> Task directions
Answer these from the RDMA/rxe patch thread below:
(a) What subject follows "[PATCH v5 2/4]"?
(b) Who is listed on the "Cc:" line?
(c) How will req_next_wqe() treat the queue once qp->req.wqe_index==queue.index in the next round?

> Exercise text
....

* [PATCH v5 1/4] RDMA/rxe: Update wqe_index for each wqe error completion
2022-07-04 6:00 [PATCH v5 0/4] RDMA/rxe: Fix no completion event issue lizhijian
@ 2022-07-04 6:00 ` lizhijian
2022-07-04 6:00 ` [PATCH v5 2/4] RDMA/rxe: Generate error completion for error requester QP state lizhijian
` (3 subsequent siblings)
4 siblings, 0 replies; 9+ messages in thread
From: lizhijian @ 2022-07-04 6:00 UTC (permalink / raw)
To: Yanjun Zhu, Jason Gunthorpe, Haakon Bugge, linux-rdma, Bob Pearson
Cc: Cheng Xu, lizhijian
Previously, if user space keeps sending abnormal wqe, queue.index will
keep increasing while qp->req.wqe_index doesn't. Once
qp->req.wqe_index==queue.index in next round, req_next_wqe() will treat queue
as empty. In such case, no new completion would be generated.

....

> Entries shown
Calculated properties

fully H-covered Si(110) surface (one terminal H per first-layer Si), band of the Si-H stretch of SiH bonded to three Si (4 modes per cell) at the reacting site after the step Si-H* + MoO2Cl2 → Si-MoO2Cl* + HCl, simulation cell of 1.3 nm²; rev-vdW-DF2 (remark: not checked against measurements; the product may have lower forms); IR intensity per cell with the field normal to the surface: 12 km/mol
Cl_1 on clean TiN(100); r²SCAN+rVV10 (remark: the program warned about an electronic state); adatom–Ti bond length (shortest) at the most stable site: 2.34 Å; adsorption height at the most stable site, measured from the clean surface's topmost atom: 2.42 Å; Bader charge at the most stable site: -0.70 e; adatom local spin magnetic moment, magnitude, by Hirshfeld analysis at the energetically most favourable site: 0.00 Bohr magnetons
amorphous phase of In-Ga-Zn-O with 4:1:1 cation stoichiometry, In atom (bonded to 6 O at 2.07 to 2.35 Å), defect-free, melt-quenched sample 4; HSE06 on r²SCAN geometries (remark: such values missed their lab check, which had only other elements; a learned potential made the glass; the sign means little, as η is near 1); ¹¹⁵In nuclear quadrupole coupling constant (C_Q): 251 MHz
P6₃mc phase of GaN with 2.08% of its gallium atoms replaced by silicon (9.2×10²⁰ cm⁻³), without spin-orbit coupling, periodic arrangement of neutral dopant atoms, undoped bulk r2SCAN cell dimensions; TASK on r²SCAN geometries (remark: the same calculation in HSE06 missed its lab check); E_F relative to the VB edge: 4.111 eV; upward shift of the absorption onset energy: 1.290 eV; optical effective mass of electrons m*_opt: 0.410 m_e; ω_p (unscreened): 1.76 eV
clean Ru(0001), reaction AcOH → OAc* + H* (by O-H scission; AcOH = acetic acid), supercell area of 1.01 nm²; rev-vdW-DF2//r²SCAN+rVV10 (remark: not checked against measurements); ΔE_r for forming the adsorbed products from the non-interacting reactants, with the surface annealed: -1.93 eV
rutile TiO2 with 2 Al for Ti and 1 O vacancy in 8 formula units, lowest arrangement found, (110) film at +1% biaxial strain, space group Cm, the ideal rutile cell's axes a ≤ b, single domain at 0 K and fixed strain; GGA-PBEsol (remark: the same calculation in r2SCAN+rVV10 missed its lab check; undoped rutile TiO2 comes out much too soft); lowest principal static k-value: 31.0; principal static dielectric constant ε_2 (ε_1 ≤ ε_2 ≤ ε_3): 37.7; largest principal component of the total (electronic + ionic) static dielectric tensor: 121
elementary step cyclo[C(CH2CH3)CH2CH2CH2CH2]* → cyclo[C(CH2CH3)CH2CH2CH2CH]* + H* on the Rh(111) surface; harmonic transition-state theory on r²SCAN+rVV10//rev-vdW-DF2 (remark: the same calculation in rev-vdW-DF2 missed its lab check on barriers; the slab's lower magnetic state isn't used); base-10 logarithm of the forward reaction rate constant in s⁻¹ at 200 °C: 10.8; base-10 logarithm of the forward reaction rate constant in s⁻¹ at 300 °C: 11.1; base-10 logarithm of the forward reaction rate constant in s⁻¹ at 400 °C: 11.3; log10 of the reverse rate coefficient in s⁻¹ per surface site at 300 °C, for unit coverages of the reacting species: 4.6
wurtzite GaN:Ge with 6.25% cation-site substitution and 2.08% of cation sites vacant for charge compensation, unstressed, one Ga44Ge3N48 SQS, uniform polarity inversion across the flat-layer hexagonal state; r²SCAN (remark: the same calculation in r2SCAN+rVV10 missed its lab check; real films switch at far lower fields); ideal coercive field from the steepest point of the switching energy profile, forward: 37.7 MV/cm; ideal coercive field from the steepest point of the switching energy profile, backward: 37.6 MV/cm
gaseous MoO(OH)2⁻, anion of: dihydroxooxomolybdenum; ωB97M-V//ωB97X-D3(BJ); ground-state spin multiplicity (2S + 1): 2
fluorine substituting for oxygen in amorphous InGaZnO4 generated with a cooling rate of 270 K/ps, where the host O had one 1.82 Å bond to Ga and two bonds to In of 2.13 and 2.18 Å; HISS (remark: a learned potential made the glass; not checked against measurements; one site in one model); transition level (+1/−1) below E_c: -0.26 eV
trivalent silicon center bonded to one Si and two O atoms near the interface in SiO2-covered Si0.75Ge0.25(110) strained to match Si, 1.4 Å into the amorphous SiO2 from interface 1, total charge +1, reaction: Si-H + H in a bond of the channel → bare Si + H2; r²SCAN (remark: one path at one site in one model; the same calculation in HSE06 missed its lab check); relative IS energy (reference: neutral dangling bond alone + H2 gas + hole at E_v of Si0.75Ge0.25): -0.35 eV; energy of the transition state measured from the separated neutral dangling bond, H2 gas molecule and hole at the top of the Si0.75Ge0.25 valence band: 1.03 eV; ΔE of the final state (reference: dangling bond alone at q = 0, free H2, one hole at the Si0.75Ge0.25 VBM): -0.11 eV
lanthanum- and scandium-doped Pca2_1 Hf0.5Zr0.5O2 with the two dopants on 3.12% and 3.12% of the cation sites respectively and 1.56% of the O sites vacant for charge compensation, fully relaxed, single Hf15Zr15LaScO63 SQS; DFT-LDA (remark: not checked against measurements); mean optical dielectric constant: 5.31
wurtzite AlN:Mg,Zr (25 cation% Mg, 25 cation% Zr, substituted as whole cation columns along c), no applied stress or strain, modeled with an Al24Mg12Zr12N48 cell; DFT-LDA (remark: the same calculation in HSE06 missed its lab check); theoretical VBM–CBM gap (counting any defect levels): 2.43 eV
a-HfO2 (6.7 OH/nm²), reaction [C4H10O3P]H* + Hf(OtBu)4 → [C4H10O3P]Hf(OtBu)3* + tBuOH (Hf(OtBu)4 = tetrakis(tert-butoxo)hafnium) at a full inhibitor layer of butylphosphonic acid (bound by BuPO3H2 + OH* → PC4H10O3* + H2O; 3.3 per nm²), supercell area of 1.19 nm²; r²SCAN+rVV10 (remark: one patch of a glass that a learned potential made); shorter reacting H-O distance at the transition state: 1.06 Å; longer of the two H-O distances involved in the reaction at the transition state: 1.40 Å; shorter reacting Hf-O distance at the transition state: 2.14 Å; longer of the two Hf-O distances involved in the reaction at the transition state: 2.86 Å
adlayer of acac on Al-terminated RuAl(100), 1.61 nm² cell, acac: acetylacetonate; optB88-vdW//rev-vdW-DF2 (remark: not checked against measurements; a forced packing, past saturation); ΔE_f per adsorbate at θ = 5.6 nm⁻² (ref. CH4(g), H2O(g), H2(g)): 4.15 eV
Si-terminated IrSi(011) slab (axes b < a < c) carrying adsorbed SiHCl3; detailed balance with unit sticking on r²SCAN+rVV10//rev-vdW-DF2 (remark: the same calculation in rev-vdW-DF2 missed its lab check on binding energies); log10 k_des (s⁻¹) at 200 °C: 10.6; log10 k_des (s⁻¹) at 300 °C: 11.4; log10 k_des (s⁻¹) at 400 °C: 12.0
3C-SiC [F-43m], H on C's site, neutral, 1 unpaired electron, H relaxed off the site, 1e20 defects/cm³; r²SCAN + T-matrix and Boltzmann transport (remark: this method missed its lab check; leaves out scattering by the defect's spin or reorientation); mean phonon-defect scattering rate τ⁻¹ at 2 THz from the force-constant perturbation V_K alone: 0.95 ns⁻¹; mean phonon-defect scattering rate τ⁻¹ at 3 THz from the force-constant perturbation V_K alone: 9.0 ns⁻¹; mean phonon-defect scattering rate τ⁻¹ at 4 THz from the force-constant perturbation V_K alone: 190 ns⁻¹; mean phonon-defect scattering rate τ⁻¹ at 6 THz from the force-constant perturbation V_K alone: 270 ns⁻¹; mean phonon-defect scattering rate τ⁻¹ at 8 THz from the force-constant perturbation V_K alone: 190 ns⁻¹; mean phonon-defect scattering rate τ⁻¹ at 12 THz from the force-constant perturbation V_K alone: 130 ns⁻¹
isolated neutral Ba–Hg atom pair, lowest electronic state found, interaction energy divided by the bare nuclear Coulomb repulsion; scalar-relativistic r²SCAN (remark: not checked against measurements); Coulomb screening factor for atoms 1.5 Å apart: 0.00108; Coulomb screening factor for atoms 1.6 Å apart: 0.000797; Coulomb screening factor for atoms 1.8 Å apart: 0.000437; Coulomb screening factor for atoms 2 Å apart: 0.000245; Coulomb screening factor for atoms 2.2 Å apart: 0.000139; Coulomb screening factor for atoms 2.4 Å apart: 7.85e-05
LaPt4In [F-43m], crystal structure from r2SCAN; r²SCAN+SOC; ballistic-limit conductance per cross-sectional area, current crossing the (001) plane: 0.302 ×10¹⁵ S/m²; ballistic-limit conductance per cross-sectional area, current crossing the (110) plane: 0.314 ×10¹⁵ S/m²; ballistic-limit conductance per cross-sectional area, current crossing the (111) plane: 0.311 ×10¹⁵ S/m²
B at the Σ3 (112)[1-10] symmetric tilt grain boundary of bcc Mo, areal solute density 1/0.73 nm⁻²; r²SCAN (remark: this method missed its lab check); solute binding energy at the most stable site relative to an interstitial site in bulk Mo, negative if bound: -1.32 eV
YAl3N4 [Cm], Ni interstitial defect, ordered alloy, under the most favorable growth conditions for the defect, Δμ_Ni = 0 eV relative to the elemental phase; r²SCAN with HSE06 band edges (remark: a lower state may be missing; the defect may not keep this charge in a larger cell; an unsure finite-size correction; not checked against measurements); formation energy at the VBM for charge state +4: -1.09 eV
non-crystalline Si3N4 functionalized with NH2 at 4.3 groups/nm² and NH at 4.3 groups/nm², surface N atom (bonded to H and 2 Si, and to Si of the adsorbate; 1.0 Å below the adsorbate-free surface's top heavy atom) beside intact adsorbed SiH2I2, surface coverage 0.86 nm⁻²; HSE06 ΔSCF on r²SCAN+rVV10 geometries (remark: its lab check passed, but had no case like this; one small patch, and a learned potential made the glass; the surface is metastable, as it has a lower form; partly dissociated, with a bond stretched by over 18%); N 1s core-electron binding energy (CEBE) from the adsorbate-free substrate's vacuum level on a scale anchored to one measured line: 402.55 eV; nitrogen 1s core-electron binding energy shift (ΔCEBE) from the same level in the substrate: 1.48 eV
Ir [Fm-3m], free-standing 1.11 nm thick (111) film, 5 atomic layers; RPBE on rescaled r²SCAN geometries; maximum magnetic moment per atomic site: 0.00 Bohr magnetons
clean Ge(001)-2×1, reaction H2O(g) → OH* + H* (dissociative adsorption) at the two atoms of one dimer (bare Ge and bare Ge), 2.56 nm² cell; transition-state theory on r²SCAN+rVV10 (remark: this method missed its lab check on barriers); log rate (base 10, s⁻¹ per free site) with the gas at 1 Torr as the initial state, at 300 °C: 1.4; log rate (base 10, s⁻¹ per free site) with the gas at 1 Torr as the initial state, at 400 °C: 1.5; log rate (base 10, s⁻¹ per free site) with the gas at 1 Torr as the initial state, at 500 °C: 1.6; log10 of the rate constant in s⁻¹ from the adsorbed state at 300 °C: 6.4; log10 of the rate constant in s⁻¹ from the adsorbed state at 400 °C: 7.2; log10 of the rate constant in s⁻¹ from the adsorbed state at 500 °C: 7.9
gas-phase dissociative ionization e⁻ + TiMeF2 → TiF2 + CH3⁺ + 2 e⁻; r²SCAN-D4//ωB97X-D3(BJ) (remark: not checked against measurements); thermochemical reaction threshold ΔE(0 K): 12.84 eV
Bi-doped monoclinic ZrO2 (P21/c) with Bi on 18.8% of cation sites and charge-compensating vacancies on 4.69% of O sites, fully relaxed, single Zr26Bi6O61 SQS; r²SCAN; one third of the trace of the static dielectric tensor at fixed strain: 22.6; smallest eigenvalue of the static ε_r tensor at zero strain change: 19.5; intermediate principal static κ at fixed strain: 23.9; largest principal static dielectric constant at fixed strain: 24.3
carbon-doped oxide (SiCOH) with two CH3 for every three Si (amorphous Si27C18O45H54 model), reaction Si-O + HF → Si-F + H-O of one molecule with one Si-O bond, site selected as typical, Si–O distance 1.63 Å, first shell of 3 O and 1 C for the attacked Si and 2 Si for the leaving O, Si–O–Si = 145°; rev-vdW-DF2 on r²SCAN+rVV10 geometries (remark: the same calculation in r2SCAN+rVV10 missed its lab check on reaction energies; the glass is a bond-switching model); energy change on reaction, starting from the free gas and the gas-free glass (negative when favoured): -0.30 eV
gaseous Ti(NH3), name: amminetitanium; r²SCAN-D4//ωB97X-D3(BJ) (remark: the singlet is spin-contaminated, so the true gap is probably about twice this); electronic energy difference (singlet minus triplet): 0.45 eV
a-SiO2 (4.1 OH/nm²), (1-ethyl-1,4-cyclohexadiene)(ethylbenzene)ruthenium adsorbed on a full inhibitor layer of (dimethylamino)trimethylsilane (bound by SiMe3(NMe2) + H* → SiC3H9* + C2H7N; 2.8 per nm²), less one molecule per cell,, supercell area of 1.45 nm²; transition-state theory on r²SCAN+rVV10 (remark: not checked against measurements; one patch of a glass that a learned potential made; the slab has a lower form; with estimated vibrations); k_B T² d ln k_des/dT for molecular desorption at 250 °C: 0.75 eV; log10 of the pre-exponential for desorption of the adsorbed molecule without reaction, in s⁻¹, at 250 °C: 19.1; log10 of the rate coefficient for molecular desorption in s⁻¹ at 150 °C: 10.2; log10 of the rate coefficient for molecular desorption in s⁻¹ at 250 °C: 11.9; log10 of the rate coefficient for molecular desorption in s⁻¹ at 350 °C: 13.0
adlayer of EtCp on Si-terminated NiSi2(111), A = 1.15 nm²; r²SCAN+rVV10//rev-vdW-DF2 (remark: not checked against measurements); E_f per adsorbate at 0.9 nm⁻² (average, referenced to CH4(g) and H2(g)): 6.98 eV; E_f per adsorbate at 1.7 nm⁻² (average, referenced to CH4(g) and H2(g)): 7.04 eV; E_f per adsorbate at 2.6 nm⁻² (average, referenced to CH4(g) and H2(g)): 7.02 eV; E_f per adsorbate at 3.5 nm⁻² (average, referenced to CH4(g) and H2(g)): 7.17 eV; E_f per adsorbate at 4.3 nm⁻² (average, referenced to CH4(g) and H2(g)): 7.43 eV; E_f per adsorbate at 5.2 nm⁻² (average, referenced to CH4(g) and H2(g)): 7.81 eV
reaction Ta(N(CH3)2)2* + H* → Ta(N(CH3)2)* + HN(CH3)2* on Si-terminated TaSi2(10-12); r²SCAN+rVV10//rev-vdW-DF2 (remark: this method puts whole depositions too far uphill); ΔE_r (each adsorbed species calculated separately): 0.41 eV
isolated MgO(100) slab of 8 cation planes built from the B1 (Fm-3m) phase, 2×2 slab model with a 35 Å² cross section, 1 NH3 added to each of its two faces; one-shot HSE06 on r²SCAN+rVV10 orbitals and geometries (remark: not checked against measurements; sensitive to the arrangement of H; the k-mesh can miss a band edge); mean IE of the two faces: 4.75 eV; depth of the conduction band minimum below the vacuum level, averaged over both faces: 0.79 eV; theoretical VBM–CBM gap (counting any surface states): 3.96 eV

....

> Completed exercise
(a) RDMA/rxe: Generate error completion for error requester QP state
(b) Cheng Xu and lizhijian
(c) As empty